### Requirement A:
List all the April dates that the text about the south lake gives, along with what it says took place on each one.
### Requirement B:
Do these statements agree with the text about the south lake? Reply yes or no for each and quote the words that decide it: (i) The dredge's winter storage location was on the shore. (ii) The three miners got to the lake by walking along a private path. (iii) The workplace examination records were initialed by Mike Lenzie.

### Page excerpt:
^^^^^^^^^^^^^^^^
Having determined that the lack of berms presents an over traveling and overturning hazard or an endangerment hazard to vehicle occupants near drop-offs, I now consider whether “there exists a reasonable likelihood of the occurrence of the hazard against which the [standard] is directed.”  Newtown Energy, 38 FMSHRC at 2037.  In the context of Citation No. 8890960, I must determine whether the unbermed condition of the roadways around the south lake would lead to a vehicle traveling too close to the edge of the lake and overturning or endangering occupants.  I note that, under Commission precedent, “[t]he question of whether a violation is S&S must be resolved on the basis of the conditions as they existed at the time of the violation and as they might have existed under continued normal mining operations.” Manalapan Mining Co., 18 FMSHRC 1375, 1382 (Aug. 1996) (Comm'rs Holden and Riley, plurality) (citing Eastern Associated Coal Corp., 13 FMSHRC 178, 183 (Feb. 1991); U.S. Steel Mining Co., 7 FMRHC at 1130.

 

Workplace examination records initialed by Respondent’s supervisor Mike Lenzie indicate that miners were actively preparing the south lake to begin production in the week prior to the issuance of Order No. 8890960.  P. Ex. 5 at 15-17; Tr. 134-135.  On April 14, 2016, miners installed a new cable on the winch for the south lake dredge.  P. Ex. 5 at 15.  On April 16, three miners (Kevin Mattox, the dredge operator, Mike Nelson, the excavator operator, and Van Cura) were involved in using the excavator to push the dredge from its winter storage location on the shore out into the main part of the lake.  Tr. 164-166; P. Ex. 5 at 16.  The three miners accessed the lake by driving trucks via the public road to the lake and then around the lake to where the dredge was parked.  Id.  Production began on the south lake on April 19, 2016.  Tr. 103.  On April 20, Kevin Maddox, the south dredge operator, performed maintenance on the south lake dredge prior to Ackley’s arrival.  Tr. 102.  On April 21, Nelson used the excavator to move the dredge’s anchor blocks.  Tr. 140; P. Ex. 7 at 13.
^^^^^^^^^^^^^^^^
### Source data:
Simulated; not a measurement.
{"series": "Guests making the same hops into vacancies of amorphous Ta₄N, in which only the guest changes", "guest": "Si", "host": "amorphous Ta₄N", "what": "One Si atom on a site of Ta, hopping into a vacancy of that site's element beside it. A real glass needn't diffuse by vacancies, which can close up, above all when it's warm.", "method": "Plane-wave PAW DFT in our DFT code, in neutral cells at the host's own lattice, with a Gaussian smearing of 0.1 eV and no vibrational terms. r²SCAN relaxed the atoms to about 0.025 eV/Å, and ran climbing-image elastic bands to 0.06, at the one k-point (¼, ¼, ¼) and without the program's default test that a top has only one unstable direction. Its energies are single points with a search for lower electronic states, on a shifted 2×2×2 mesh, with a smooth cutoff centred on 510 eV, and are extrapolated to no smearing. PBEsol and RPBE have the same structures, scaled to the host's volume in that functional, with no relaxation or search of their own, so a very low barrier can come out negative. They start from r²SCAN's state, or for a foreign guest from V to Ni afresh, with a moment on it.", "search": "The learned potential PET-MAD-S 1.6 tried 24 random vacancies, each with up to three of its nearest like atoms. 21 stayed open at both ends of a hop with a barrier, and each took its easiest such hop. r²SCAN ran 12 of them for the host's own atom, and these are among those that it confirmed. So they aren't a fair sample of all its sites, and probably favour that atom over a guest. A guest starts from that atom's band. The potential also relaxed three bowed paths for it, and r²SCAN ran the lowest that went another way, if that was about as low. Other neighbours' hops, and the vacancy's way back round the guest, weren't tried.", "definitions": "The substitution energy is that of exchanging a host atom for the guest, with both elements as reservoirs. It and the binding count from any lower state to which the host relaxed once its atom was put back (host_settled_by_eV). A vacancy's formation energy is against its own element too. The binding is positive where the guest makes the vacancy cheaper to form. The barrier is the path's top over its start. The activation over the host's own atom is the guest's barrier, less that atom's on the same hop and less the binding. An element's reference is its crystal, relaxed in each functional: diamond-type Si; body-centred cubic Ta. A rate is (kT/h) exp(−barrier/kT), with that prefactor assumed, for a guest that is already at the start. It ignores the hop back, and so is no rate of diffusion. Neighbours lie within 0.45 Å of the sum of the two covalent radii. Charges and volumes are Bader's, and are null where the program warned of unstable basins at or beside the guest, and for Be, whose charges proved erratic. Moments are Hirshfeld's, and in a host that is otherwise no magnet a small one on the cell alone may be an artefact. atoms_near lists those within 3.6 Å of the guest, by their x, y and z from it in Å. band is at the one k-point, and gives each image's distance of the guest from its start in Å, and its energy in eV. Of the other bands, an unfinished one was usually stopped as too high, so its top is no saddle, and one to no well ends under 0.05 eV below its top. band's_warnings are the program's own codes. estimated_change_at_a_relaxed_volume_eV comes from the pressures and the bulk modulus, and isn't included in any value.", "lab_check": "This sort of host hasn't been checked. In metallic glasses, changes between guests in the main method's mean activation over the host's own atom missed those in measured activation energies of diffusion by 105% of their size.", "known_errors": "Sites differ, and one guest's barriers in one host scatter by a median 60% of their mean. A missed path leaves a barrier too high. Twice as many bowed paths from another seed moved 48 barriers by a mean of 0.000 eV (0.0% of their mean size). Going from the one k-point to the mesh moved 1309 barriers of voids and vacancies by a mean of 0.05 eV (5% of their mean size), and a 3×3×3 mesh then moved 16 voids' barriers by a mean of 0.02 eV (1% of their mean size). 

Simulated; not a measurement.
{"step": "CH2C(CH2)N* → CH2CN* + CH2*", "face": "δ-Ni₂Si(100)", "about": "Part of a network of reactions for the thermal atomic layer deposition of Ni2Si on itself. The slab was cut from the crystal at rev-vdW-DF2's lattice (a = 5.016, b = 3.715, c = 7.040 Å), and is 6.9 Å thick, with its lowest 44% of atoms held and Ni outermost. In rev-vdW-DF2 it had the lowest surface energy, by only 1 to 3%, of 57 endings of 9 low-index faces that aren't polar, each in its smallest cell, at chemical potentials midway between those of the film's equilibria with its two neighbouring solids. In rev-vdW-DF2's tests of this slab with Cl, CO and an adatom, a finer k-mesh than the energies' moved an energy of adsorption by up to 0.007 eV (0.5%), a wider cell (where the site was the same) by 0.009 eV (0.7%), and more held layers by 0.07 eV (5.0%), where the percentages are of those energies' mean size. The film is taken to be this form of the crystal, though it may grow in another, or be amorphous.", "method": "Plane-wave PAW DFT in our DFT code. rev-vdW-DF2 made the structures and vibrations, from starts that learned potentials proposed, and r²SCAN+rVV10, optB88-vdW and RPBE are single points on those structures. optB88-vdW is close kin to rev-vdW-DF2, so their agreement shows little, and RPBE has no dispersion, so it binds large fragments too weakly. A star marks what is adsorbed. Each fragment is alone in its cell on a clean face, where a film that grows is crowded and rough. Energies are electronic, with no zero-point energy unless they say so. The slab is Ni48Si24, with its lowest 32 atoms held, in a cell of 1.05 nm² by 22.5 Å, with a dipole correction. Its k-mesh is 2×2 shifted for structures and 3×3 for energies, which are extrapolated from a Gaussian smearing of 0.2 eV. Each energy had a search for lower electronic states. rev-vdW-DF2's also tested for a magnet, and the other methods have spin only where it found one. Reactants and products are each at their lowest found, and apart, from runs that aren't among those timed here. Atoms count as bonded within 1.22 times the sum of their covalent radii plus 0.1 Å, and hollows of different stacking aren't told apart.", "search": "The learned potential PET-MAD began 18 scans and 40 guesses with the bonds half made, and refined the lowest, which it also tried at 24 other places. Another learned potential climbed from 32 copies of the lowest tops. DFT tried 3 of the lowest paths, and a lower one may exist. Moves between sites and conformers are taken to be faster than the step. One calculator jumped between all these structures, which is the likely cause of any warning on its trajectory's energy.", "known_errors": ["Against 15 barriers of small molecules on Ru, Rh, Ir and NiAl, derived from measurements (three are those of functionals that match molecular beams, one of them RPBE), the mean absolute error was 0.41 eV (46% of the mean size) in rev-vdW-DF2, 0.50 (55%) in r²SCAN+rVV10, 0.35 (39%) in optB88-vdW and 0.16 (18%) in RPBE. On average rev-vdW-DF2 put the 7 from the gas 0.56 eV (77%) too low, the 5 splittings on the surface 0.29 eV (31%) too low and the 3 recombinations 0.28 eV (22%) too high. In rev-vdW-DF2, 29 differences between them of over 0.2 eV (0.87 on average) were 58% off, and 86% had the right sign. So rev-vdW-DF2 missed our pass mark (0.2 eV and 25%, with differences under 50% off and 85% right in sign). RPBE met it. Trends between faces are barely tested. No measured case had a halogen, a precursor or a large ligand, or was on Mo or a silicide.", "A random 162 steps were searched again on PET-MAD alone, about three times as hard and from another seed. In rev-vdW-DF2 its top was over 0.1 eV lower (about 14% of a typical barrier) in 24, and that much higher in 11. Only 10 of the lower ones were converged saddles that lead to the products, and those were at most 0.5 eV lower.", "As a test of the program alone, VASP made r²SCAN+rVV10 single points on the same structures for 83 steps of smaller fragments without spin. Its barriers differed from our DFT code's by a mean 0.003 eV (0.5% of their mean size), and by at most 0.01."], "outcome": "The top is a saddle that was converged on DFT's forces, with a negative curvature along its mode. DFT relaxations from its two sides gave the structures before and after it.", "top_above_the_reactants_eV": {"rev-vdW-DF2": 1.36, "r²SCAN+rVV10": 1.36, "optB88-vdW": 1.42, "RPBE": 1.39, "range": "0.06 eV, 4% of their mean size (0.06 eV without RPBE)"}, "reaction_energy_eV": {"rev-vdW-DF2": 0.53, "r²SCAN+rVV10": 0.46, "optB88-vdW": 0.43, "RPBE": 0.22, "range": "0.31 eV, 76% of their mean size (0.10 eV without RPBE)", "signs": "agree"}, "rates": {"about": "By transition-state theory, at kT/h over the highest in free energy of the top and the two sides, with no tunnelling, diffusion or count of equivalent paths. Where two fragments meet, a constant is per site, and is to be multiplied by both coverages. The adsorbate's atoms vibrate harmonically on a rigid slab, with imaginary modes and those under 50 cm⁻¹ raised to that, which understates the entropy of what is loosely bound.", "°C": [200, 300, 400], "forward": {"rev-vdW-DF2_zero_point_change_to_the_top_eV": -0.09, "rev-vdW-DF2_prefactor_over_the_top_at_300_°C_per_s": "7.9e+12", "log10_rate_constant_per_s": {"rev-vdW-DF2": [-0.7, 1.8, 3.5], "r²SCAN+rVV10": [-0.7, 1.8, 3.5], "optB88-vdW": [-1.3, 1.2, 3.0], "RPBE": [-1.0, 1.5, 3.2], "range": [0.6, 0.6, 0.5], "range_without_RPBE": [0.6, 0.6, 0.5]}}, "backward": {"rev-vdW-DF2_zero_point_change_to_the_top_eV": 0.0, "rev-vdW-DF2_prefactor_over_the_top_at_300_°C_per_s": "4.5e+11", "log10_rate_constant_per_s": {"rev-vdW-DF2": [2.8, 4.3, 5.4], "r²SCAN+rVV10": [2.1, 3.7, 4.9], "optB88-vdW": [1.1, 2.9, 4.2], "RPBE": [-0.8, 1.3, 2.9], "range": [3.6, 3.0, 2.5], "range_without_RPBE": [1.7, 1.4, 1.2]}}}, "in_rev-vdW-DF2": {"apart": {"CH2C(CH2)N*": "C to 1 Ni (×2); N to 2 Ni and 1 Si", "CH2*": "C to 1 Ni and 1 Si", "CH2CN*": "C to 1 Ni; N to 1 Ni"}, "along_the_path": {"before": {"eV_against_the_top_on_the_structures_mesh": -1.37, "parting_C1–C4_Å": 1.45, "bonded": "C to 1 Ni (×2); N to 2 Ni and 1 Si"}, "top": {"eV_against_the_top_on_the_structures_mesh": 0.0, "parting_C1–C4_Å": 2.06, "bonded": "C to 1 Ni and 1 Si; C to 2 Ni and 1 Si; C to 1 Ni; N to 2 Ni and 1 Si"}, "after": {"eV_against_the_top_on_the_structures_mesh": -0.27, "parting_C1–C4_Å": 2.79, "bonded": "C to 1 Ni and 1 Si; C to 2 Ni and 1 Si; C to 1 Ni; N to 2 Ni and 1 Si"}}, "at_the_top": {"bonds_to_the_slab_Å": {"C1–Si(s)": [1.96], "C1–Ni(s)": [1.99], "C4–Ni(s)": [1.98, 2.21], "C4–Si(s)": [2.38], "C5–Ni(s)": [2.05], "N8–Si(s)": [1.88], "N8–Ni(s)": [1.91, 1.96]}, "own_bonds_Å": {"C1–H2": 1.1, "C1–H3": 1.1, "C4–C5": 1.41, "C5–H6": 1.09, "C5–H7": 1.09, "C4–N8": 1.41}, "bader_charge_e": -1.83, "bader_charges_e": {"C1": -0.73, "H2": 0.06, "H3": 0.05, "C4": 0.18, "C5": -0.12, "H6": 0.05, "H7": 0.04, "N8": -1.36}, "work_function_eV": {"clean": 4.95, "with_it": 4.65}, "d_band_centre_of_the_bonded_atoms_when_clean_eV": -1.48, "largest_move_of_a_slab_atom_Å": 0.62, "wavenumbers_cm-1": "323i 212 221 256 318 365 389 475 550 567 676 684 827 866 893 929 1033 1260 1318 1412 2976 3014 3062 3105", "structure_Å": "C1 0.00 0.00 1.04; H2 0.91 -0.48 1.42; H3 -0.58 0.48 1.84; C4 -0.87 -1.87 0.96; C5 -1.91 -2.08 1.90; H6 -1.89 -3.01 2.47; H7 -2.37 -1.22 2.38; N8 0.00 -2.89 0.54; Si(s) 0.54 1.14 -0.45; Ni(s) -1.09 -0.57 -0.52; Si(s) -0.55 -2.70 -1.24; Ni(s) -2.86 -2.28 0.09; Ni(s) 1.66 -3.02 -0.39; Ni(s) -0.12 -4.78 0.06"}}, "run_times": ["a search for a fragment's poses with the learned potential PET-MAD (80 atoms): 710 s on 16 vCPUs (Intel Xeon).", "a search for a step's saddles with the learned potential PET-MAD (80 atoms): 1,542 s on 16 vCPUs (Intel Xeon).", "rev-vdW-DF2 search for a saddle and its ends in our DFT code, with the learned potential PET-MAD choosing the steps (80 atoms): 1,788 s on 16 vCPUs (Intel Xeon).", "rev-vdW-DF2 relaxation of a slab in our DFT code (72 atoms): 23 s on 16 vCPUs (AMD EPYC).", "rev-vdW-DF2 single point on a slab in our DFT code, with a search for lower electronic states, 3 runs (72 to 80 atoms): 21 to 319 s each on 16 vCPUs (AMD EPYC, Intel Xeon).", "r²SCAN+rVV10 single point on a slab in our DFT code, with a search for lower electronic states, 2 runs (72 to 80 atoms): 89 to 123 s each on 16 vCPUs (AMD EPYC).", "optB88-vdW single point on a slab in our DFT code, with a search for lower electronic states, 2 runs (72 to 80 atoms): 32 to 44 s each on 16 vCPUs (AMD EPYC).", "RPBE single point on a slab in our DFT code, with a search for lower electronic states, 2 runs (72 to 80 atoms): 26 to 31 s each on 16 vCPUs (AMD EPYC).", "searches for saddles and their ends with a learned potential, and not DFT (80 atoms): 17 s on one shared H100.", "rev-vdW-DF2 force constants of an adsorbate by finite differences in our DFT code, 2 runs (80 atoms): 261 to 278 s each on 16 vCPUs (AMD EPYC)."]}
^^^^^^^^^^^^^^^^
### Reply A:
- April 14, 2016: miners installed a new cable on the winch for the south lake dredge.
- April 16: three miners were involved in using the excavator to push the dredge from its winter storage location on the shore out into the main part of the lake.
- April 19, 2016: production began on the south lake.
- April 20: the south dredge operator performed maintenance on the south lake dredge prior to Ackley's arrival.
- April 21: Nelson used the excavator to move the dredge's anchor blocks.

### Reply B:
(i) Yes: "its winter storage location on the shore"
(ii) No: "accessed the lake by driving trucks via the public road to the lake"
(iii) Yes: "initialed by Respondent’s supervisor Mike Lenzie"